HHTseng / video-classification

Tutorial for video classification/ action recognition using 3D CNN/ CNN+RNN on UCF101
916 stars 216 forks source link

Too many parameters (fc layers) in both cnn encoder and rnn decoder, causing dramatic overfitting! #51

Open mashijie1028 opened 2 years ago

mashijie1028 commented 2 years ago

There are so many fc layers in both CNN encoder and RNN decoder, only one is enough. When I implement the CRNN training, I got over 70% test acc with only one fc layer in both CNN and LSTM (However, there is still a huge overfitting). When the num_fc_layers increases, the performance degrades.

Plus, BatchNorm probably contradicts with dropout, because dropout could affect the statistics of BN, BN is already a regularizer. Maybe no dropout is better.
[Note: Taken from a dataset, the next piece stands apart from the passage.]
Simulation summary

KBeP (C2/m) was studied in HSE06, where its theoretical direct gap Eg^dir equals 2.82 eV and its theoretical band gap with SOC equals 2.76 eV. Within HSE06, VPO₄Cl (C2/c) is found to have a theoretical direct gap Eg^dir of 2.70 eV. YBaK₂F₈ (I-4m2) was studied in HSE06, where its theoretical direct gap Eg^dir equals 0.32 eV. HgCdS2 (I-42d) was studied in HSE06, where its theoretical direct gap Eg^dir equals 1.25 eV, its theoretical band gap with SOC equals 1.24 eV and its theoretical spin-orbit-corrected direct band-gap energy equals 1.24 eV. CaB₁₂C₂ (Imma) was studied in r2SCAN, where its theoretical direct gap Eg^dir equals 1.97 eV. C₁₃H₆S₁₂ (P-1) was studied in r2SCAN+rVV10, where its theoretical direct gap Eg^dir equals 1.29 eV. Rb2BaHg2S4 (C2/m) was studied in r2SCAN+rVV10, where its theoretical direct gap Eg^dir equals 1.44 eV and its theoretical band gap with SOC equals 1.41 eV. Within HSE06, Ba2AmRuO6 (Fm-3m) is found to have a theoretical direct gap Eg^dir of 0.30 eV. Within HSE06, C6H12N2O7Te (P-1) is found to have a theoretical direct gap Eg^dir of 4.24 eV, a theoretical band gap with SOC of 4.24 eV and a theoretical spin-orbit-corrected direct band-gap energy of 4.24 eV. C₁₀H₂₂N₄S₂ (P2₁/c) was studied in HSE06, where its theoretical direct gap Eg^dir equals 5.92 eV and its theoretical band gap with SOC equals 5.92 eV. OsMg₂H₆ (Fm-3m) was studied in HSE06, where its theoretical direct gap Eg^dir equals 4.66 eV, its theoretical band gap with SOC equals 4.48 eV and its theoretical spin-orbit-corrected direct band-gap energy equals 4.48 eV. C10H14N3O8P (P-1) was studied in HSE06, where its theoretical direct gap Eg^dir equals 3.02 eV and its theoretical band gap with SOC equals 3.02 eV. Within r2SCAN+rVV10, TlLaIn2Cl6 (R3) is found to have a theoretical direct gap Eg^dir of 3.32 eV and a theoretical band gap with SOC of 3.04 eV. Within HSE06, Cs2PbF6 (P-3m1) is found to have a theoretical direct gap Eg^dir of 5.80 eV, a theoretical band gap with SOC of 5.77 eV and a theoretical spin-orbit-corrected direct band-gap energy of 5.77 eV. Within GW (G0W0@r2SCAN), Sn₂Ru₃Ta₂ (R3m) is found to have a theoretical direct gap Eg^dir of 1.25 eV, a quasi-particle pole strength at the valence band top of 0.77, a spectral weight of the quasiparticle peak at the CBM of 0.77, a theoretical band gap with SOC of 0.56 eV and a theoretical spin-orbit-corrected direct band-gap energy of 1.16 eV. C₈H₄N₂O₂ (P2₁/c) was studied in HSE06, where its theoretical direct gap Eg^dir equals 4.00 eV and its theoretical band gap with SOC equals 3.96 eV.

mashijie1028 commented 2 years ago

I was wondering how you could get 85.68% test acc in ResNet-152 + LSTM, could you please tell me the hyper-parameters? Thanks! @HHTseng

mashijie1028 commented 2 years ago

I use ResNet-18(pretrained) + LSTM and get over 80% test acc, but only 40% test acc when training ResNet-18 + LSTM from scratch. It seems that pretraining ResNet CNN encoder on ImageNet is essential.